The name in potter and trainer should be the same.

Extra parameters,

  • size:

    Number of models trained at the same time. This is useful when a committee needs later for uncertainty estimation.

  • init_models:

    A List of model checkpoints to initialise model parameters.

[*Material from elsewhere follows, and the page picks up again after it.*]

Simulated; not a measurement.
{"series": "Cu(cyclo[CCHCHCHCH])(P(CH3)3)* → Cu(P(CH3)3)* + cyclo[CCHCHCHCH]*, on the clean faces of conductors", "what_changes": "the face", "about": "These values are gathered from the members' own records, and the series may have further members that aren't given here. A pair of members is compared in the methods that have both. The methods disagree on it if two put it in opposite orders, each by more than any stated margin, and it's otherwise too close to tell if one is within that margin. Signs are counted likewise. A percentage is null where the mean size is within the margin. Agreement between methods doesn't show that they're right.", "quantities": [{"quantity": "the reaction's energy, in eV", "methods_and_checks": ["Plane-wave PAW DFT. rev-vdW-DF2 made the structures and vibrations, from starts that learned potentials proposed, and r²SCAN+rVV10, optB88-vdW and RPBE are single points on those structures. optB88-vdW is close kin to rev-vdW-DF2, so their agreement shows little, and RPBE has no dispersion, so it binds large fragments too weakly. A star marks what is adsorbed. Each fragment is alone in its cell on a clean face, where a film that grows is crowded and rough. Energies are electronic, with no zero-point energy unless they say so. Against 9 binding energies of H, O and small molecules on Ru, Rh and Ir, derived from measurements, the mean absolute error was 0.33 eV (29% of the mean size) in rev-vdW-DF2, 0.49 (43%) in r²SCAN+rVV10, 0.33 (29%) in optB88-vdW and 0.29 (25%) in RPBE. In rev-vdW-DF2, all of them were too strong. RPBE's error is mostly that of NH₃ and two alkanes, which it binds too weakly or not at all. In rev-vdW-DF2, 7 differences between them of over 0.2 eV (0.61 on average) were 25% off, and 100% had the right sign. So rev-vdW-DF2 missed our pass mark (0.2 eV and 25%, with differences under 50% off and 85% right in sign). Trends between faces are barely tested. No measured case had a halogen, a precursor or a large ligand, or was on Mo or a compound. In all 26 whole reactions that were checked against tabulated enthalpies (of metal halides, carbonyls and RuO₄), all four methods put the way from the gaseous precursor to the film too far uphill, by a mean 1.6 to 1.9 eV a molecule (47% to 57% of the mean size). Their spread doesn't show this error, and how it's shared among the steps is unknown."], "members": [{"member": "Cu(111)", "rev-vdW-DF2": 0.83, "r²SCAN+rVV10": 0.89, "optB88-vdW": 0.83, "RPBE": 0.63}, {"member": "θ-CuAl₂(001)", "rev-vdW-DF2": -0.72, "r²SCAN+rVV10": -0.88, "optB88-vdW": -0.71, "RPBE": -0.88}], "agreement": {"margin": 0.05, "all methods but RPBE": {"on_each_member's_sign": {"agree": 2, "disagree": 0}, "on_each_pair's_order": {"agree": 1, "disagree": 0}}, "all methods": {"on_each_member's_sign": {"agree": 2, "disagree": 0}, "on_each_pair's_order": {"agree": 1, "disagree": 0}}, "r²SCAN+rVV10 against rev-vdW-DF2": {"on_each_member's_sign": {"agree": 2, "disagree": 0}, "on_each_pair's_order": {"agree": 1, "disagree": 0}, "mean_difference": -0.05, "mean_absolute_difference_as_percent_of_the_mean_size": 14.2, "mean_absolute_difference_in_changes_between_members_as_percent_of_their_mean_size": 14.2}, "optB88-vdW against rev-vdW-DF2": {"on_each_member's_sign": {"agree": 2, "disagree": 0}, "on_each_pair's_order": {"agree": 1, "disagree": 0}, "mean_difference": 0.005, "mean_absolute_difference_as_percent_of_the_mean_size": 0.6, "mean_absolute_difference_in_changes_between_members_as_percent_of_their_mean_size": 0.6}, "RPBE against rev-vdW-DF2": {"on_each_member's_sign": {"agree": 2, "disagree": 0}, "on_each_pair's_order": {"agree": 1, "disagree": 0}, "mean_difference": -0.18, "mean_absolute_difference_as_percent_of_the_mean_size": 23.2, "mean_absolute_difference_in_changes_between_members_as_percent_of_their_mean_size": 2.6}}}, {"quantity": "the barrier, as the rise from the reactants to the highest of them, the top and the products, in eV", "methods_and_checks": ["Plane-wave PAW DFT. rev-vdW-DF2 made the structures and vibrations, from starts that learned potentials proposed, and r²SCAN+rVV10, optB88-vdW and RPBE are single points on those structures. optB88-vdW is close kin to rev-vdW-DF2, so their agreement shows little, and RPBE has no dispersion, so it binds large fragments too weakly. A star marks what is adsorbed. Each fragment is alone in its cell on a clean face, where a film that grows is crowded and rough. Energies are electronic, with no zero-point energy unless they say so. Against 15 barriers of small molecules on Ru, Rh, Ir and NiAl, derived from measurements (three are those of functionals that match molecular beams, one of them RPBE), the mean absolute error was 0.41 eV (46% of the mean size) in rev-vdW-DF2, 0.50 (55%) in r²SCAN+rVV10, 0.35 (39%) in optB88-vdW and 0.16 (18%) in RPBE. On average rev-vdW-DF2 put the 7 from the gas 0.56 eV (77%) too low, the 5 splittings on the surface 0.29 eV (31%) too low and the 3 recombinations 0.28 eV (22%) too high. In rev-vdW-DF2, 29 differences between them of over 0.2 eV (0.87 on average) were 58% off, and 86% had the right sign. So rev-vdW-DF2 missed our pass mark (0.2 eV and 25%, with differences under 50% off and 85% right in sign). RPBE met it. Trends between faces are barely tested. No measured case had a halogen, a precursor or a large ligand, or was on Mo or a silicide. In all 26 whole reactions that were checked against tabulated enthalpies (of metal halides, carbonyls and RuO₄), all four methods put the way from the gaseous precursor to the film too far uphill, by a mean 1.6 to 1.9 eV a molecule (47% to 57% of the mean size). Their spread doesn't show this error, and how it's shared among the steps is unknown."], "members": [{"member": "Cu(111)", "rev-vdW-DF2": 0.83, "r²SCAN+rVV10": 0.89, "optB88-vdW": 0.83, "RPBE": 0.63}]}]}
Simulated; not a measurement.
{"formula": "AgRh2F12", "space_group": "P-1", "property": "dielectric response", "method": {"name": "PBEsol+U (U = 5 eV on Ag and 3.5 eV on Rh) perturbation theory, at 0 K, in its magnetic order", "program": "dft", "known_error": "In our tests of PBEsol on magnetic insulators, nearly all with a U, the electronic permittivity was typically 17% above the measured one (17 crystals, whose mean errors ran from 5 to 40%), and the static one typically 15% off, mostly too high, and at worst by about 43% (19, many measured at room temperature), but no tested crystal was made of layers or chains or had a moment on a 4d or 5d metal."}, "notes": ["HSE06, or a U, can also open a gap in a crystal that is really a metal, and an insulator's response then doesn't apply to it.", "The indices and the reflectance, at normal incidence, hold well below the gap and above the vibrations, and the polarisability is by Clausius and Mossotti's relation. A single permittivity is a mean over directions, and the single index and the reflectance follow from the mean electronic permittivity. The principal indices are listed lowest first, and the birefringence is their spread.", "Tensors have x along a and y in the plane of a and b, and a Born tensor is that of the atom at its site's listed position, with a row for each direction of the field. An element's sites are numbered in the structure's order.", "The listed frequencies are harmonic, at Γ and transverse, with each degenerate set given once. Stability away from Γ wasn't calculated.", "The remaining notes are on the crystal's structure and ground state.", "Without a U, r²SCAN+rVV10 can turn an insulating oxide or halide with moments into a metal.", "r²SCAN+rVV10 can give a metal moments that are too large, or that the real one lacks, and can choose the wrong order."], "caution": "Some of these results are doubtful; see the notes after them.", "structure": {"cell": {"a": 4.954, "b": 5.535, "c": 8.475, "alpha": 75.91, "beta": 90.57, "gamma": 61.66}, "sites": [["Ag", "1a", 0, 0, 0], ["Rh", "2i", 0.25, 0.5137, 0.7363], ["F", "2i", 0.1741, 0.2596, 0.2906], ["F", "2i", 0.2126, 0.2773, 0.6296], ["F", "2i", 0.2419, 0.2822, 0.9366], ["F", "2i", 0.2824, 0.7433, 0.5533], ["F", "2i", 0.3083, 0.7359, 0.8617], ["F", "2i", 0.3075, 0.734, 0.2278]], "relaxed_in": "r²SCAN+rVV10", "starting_structure": "a guess, made by putting other elements into another crystal's structure, and relaxing or resizing it with learned potentials"}, "values": {"static_permittivity": 5.95, "electronic_permittivity": 4.44, "ionic_permittivity": 1.51, "refractive_index": 2.11, "principal_refractive_indices": [1.754, 2.051, 2.454], "birefringence": 0.7, "reflectance_below_the_gap": 0.127, "electronic_polarisability_Å3_per_formula_unit": 29.3, "static_permittivity_tensor": [[5.41, -0.49, 0.18], [-0.49, 7.74, 0.42], [0.18, 0.42, 4.69]], "electronic_permittivity_tensor": [[3.79, -0.72, 0.41], [-0.72, 5.71, 0.55], [0.41, 0.55, 3.81]], "born_charges_e": [{"site": "Ag", "mean": 2.33, "tensor": [[1.92, -0.51, 0.28], [-0.45, 3.42, 0.1], [0.01, 0, 1.66]]}, {"site": "Rh", "mean": 3.32, "tensor": [[3.58, -0.18, -0.63], [0.86, 3.03, 0.14], [0.36, -0.37, 3.35]]}, {"site": "F1", "mean": -0.64, "tensor": [[-1.05, 0.57, 0.01], [0.37, -0.53, -0.02], [-0.23, 0.28, -0.33]]}, {"site": "F2", "mean": -0.64, "tensor": [[-0.41, -0.32, -0.21], [-0.66, -0.75, -0.32], [-0.4, -0.48, -0.75]]}, {"site": "F3", "mean": -0.85, "tensor": [[-0.83, -0.28, 0.54], [-0.64, -0.82, 0.7], [0.36, 0.3, -0.91]]}, {"site": "F4", "mean": -0.62, "tensor": [[-0.62, -0.24, 0.47], [0.03, -0.21, 0.09], [0.39, 0.33, -1.03]]}, {"site": "F5", "mean": -0.82, "tensor": [[-0.41, -0.14, 0.01], [-0.44, -1.37, -0.99], [-0.17, -0.48, -0.69]]}, {"site": "F6", "mean": -0.91, "tensor": [[-1.21, 0.85, -0.32], [0.71, -1.05, 0.34], [-0.32, 0.43, -0.47]]}], "infrared_active_frequencies_cm-1": [38, 57, 77, 101, 149, 178, 190, 213, 223, 231, 252, 270, 277, 346, 354, 493, 508, 587, 654, 658, 682], "permittivity_that_each_adds": [0.16, 0.03, 0.05, 0.31, 0.2, 0.07, 0.01, 0.02, 0.02, 0.01, 0.02, 0.02, 0.05, 0.01, 0.01, 0.08, 0.16, 0.04, 0.06, 0.08, 0.08], "other_optical_frequencies_cm-1": [31, 54, 63, 79, 91, 137, 190, 212, 223, 246, 252, 252, 273, 309, 320, 467, 479, 593, 652, 666, 702], "highest_polar_longitudinal_frequency_cm-1": 712}, "ground_state": {"method": "r²SCAN+rVV10", "program": "dft", "energy_above_hull_meV_per_atom": 0, "magnetic_order": "ferromagnetic", "kind_of_order_is_decided_in_this_method": false}, "notes_on_the_results": {"notes": ["In r²SCAN+rVV10 the gap is under 0.3 eV, so the crystal was relaxed again in PBEsol+U, with a U of 5 eV on Ag and 3.5 eV on Rh. These results are for that crystal, and the structure that is given is the one from which it began. The new cell is 17.1% larger, and its gap on the k-mesh is 0.53 eV.", "The k-mesh may be coarse for the vibrations. It wasn't refined further, since a small error in their forces would change the static permittivity by under 4%.", "Light that passes straight through the layers has indices of 1.861 and 2.432, which differ by 0.570. The least direct gap is only 0.53 eV in PBEsol+U, whose gaps are usually too narrow, so the electronic permittivity and the figures that grow with it may be too large. In our tests r²SCAN's ε∞ was 7% above measurement in GaAs, but 29% in Cu₂O, whose band edge has d states.", "For a field straight across the layers the static permittivity is 4.69. Of the 1.51 that the ions add to the mean permittivity, 0.31 comes from the vibration at 101 cm⁻¹ (kinetic energy 61% Ag and 32% F), 0.20 from that at 149 cm⁻¹ (50% Ag and 44% F) and 0.16 from that at 508 cm⁻¹ (92% F). The lowest vibration that adds 0.1 or more is at 38 cm⁻¹ (73% F and 24% Ag), and adds 0.16. The polar vibrations' mean frequency, weighted by what each adds and taken over inverse squares, is 94 cm⁻¹.", "The lowest optical vibration's kinetic energy is 60% F and 40% Rh, and the highest one's 76% F and 24% Rh.", "In PBEsol+U the crystal relaxed again to a c axis 7% longer than the given structure's. So the given structure's own values may differ.", "The crystal has no gap in r²SCAN+rVV10, and a separate run found one of 1.69 eV in HSE06.", "With so narrow a gap the electronic permittivity can be far off.", "The structure's symmetry forbids piezoelectricity.", "The remaining notes are on the crystal's structure and ground state.", "The magnetic order is undecided, since the lowest states are too close to rank with confidence.", "The ground state leaves out spin–orbit coupling, which is strong on Rh, and can change or remove the moments, and with them the order and any gap."]}, "run_times": {"this_property": ["PBEsol+U single point, 8 runs (15 atoms, spin-polarised): from 11 s (24 k-points, light settings) to 37 s (48 k-points) on 4 vCPUs (Intel Xeon), summing to 3.1 min.", "PBEsol+U single point (15 atoms, 192 k-points, spin-polarised): 24 s on 16 vCPUs (Intel Xeon).", "PBEsol+U search for the lowest filling of the orbitals, 2 runs (15 atoms, 18 k-points, spin-polarised, light settings): 16 s to 1.9 min each on 4 vCPUs (Intel Xeon).", "PBEsol+U relaxation, 3 runs (15 atoms, spin-polarised): from 18 s (168 k-points, 2 steps) to 64 s (108 k-points, 14 steps) on 16 vCPUs (Intel Xeon), summing to 1.9 min.", "PBEsol+U single point with band energies, 3 runs (15 atoms, 168 k-points, spin-polarised): from 22 s (bands at 15 k-points) to 57 s (bands at 307 k-points) on 16 vCPUs (Intel Xeon), summing to 1.8 min.", "PBEsol+U DFPT Γ-point phonons, permittivity and Born charges with their ground state (15 atoms, 168 k-points, further k-points of its own for the field's response, spin-polarised): 6.9 min on 16 vCPUs (Intel Xeon).", "Together these used 3.3 vCPU-hours."]}}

The number should be the same as size.

Session Configuration

variables:
  dataset:
    type: dataset
    name: xyz
    dataset_path: ./dataset
    train_ratio: 0.9
    batchsize: 16
    # random_seed: 1112 # Set this if one wants to reproduce results
  potter:
    type: potter
    name: deepmd
    params:
      backend: lammps
      command: "lmp -in in.lammps 2>&1 > lmp.out"
      type_list: ["H", "O"]
  trainer:
    type: trainer
    name: deepmd
    command: dp
    config: ${json:./config.json}
    train_epochs: 500
    # random_seed: 1112 # Set this if one wants to reproduce results
  scheduler_gpu:
    type: scheduler
    backend: slurm
    partition: k2-gpu
    time: "6:00:00"
    ntasks: 1
    cpus-per-task: 4
    mem-per-cpu: 4G
    gres: gpu:1
    environs: "conda activate deepmd\n"
operations:
  train:
    type: train
    potter: ${vx:potter}
    dataset: ${vx:dataset}
    trainer: ${vx:trainer}
    scheduler: ${vx:scheduler_gpu}
    size: 4
    init_models:
      - ./model.ckpt
sessions:
  _train: train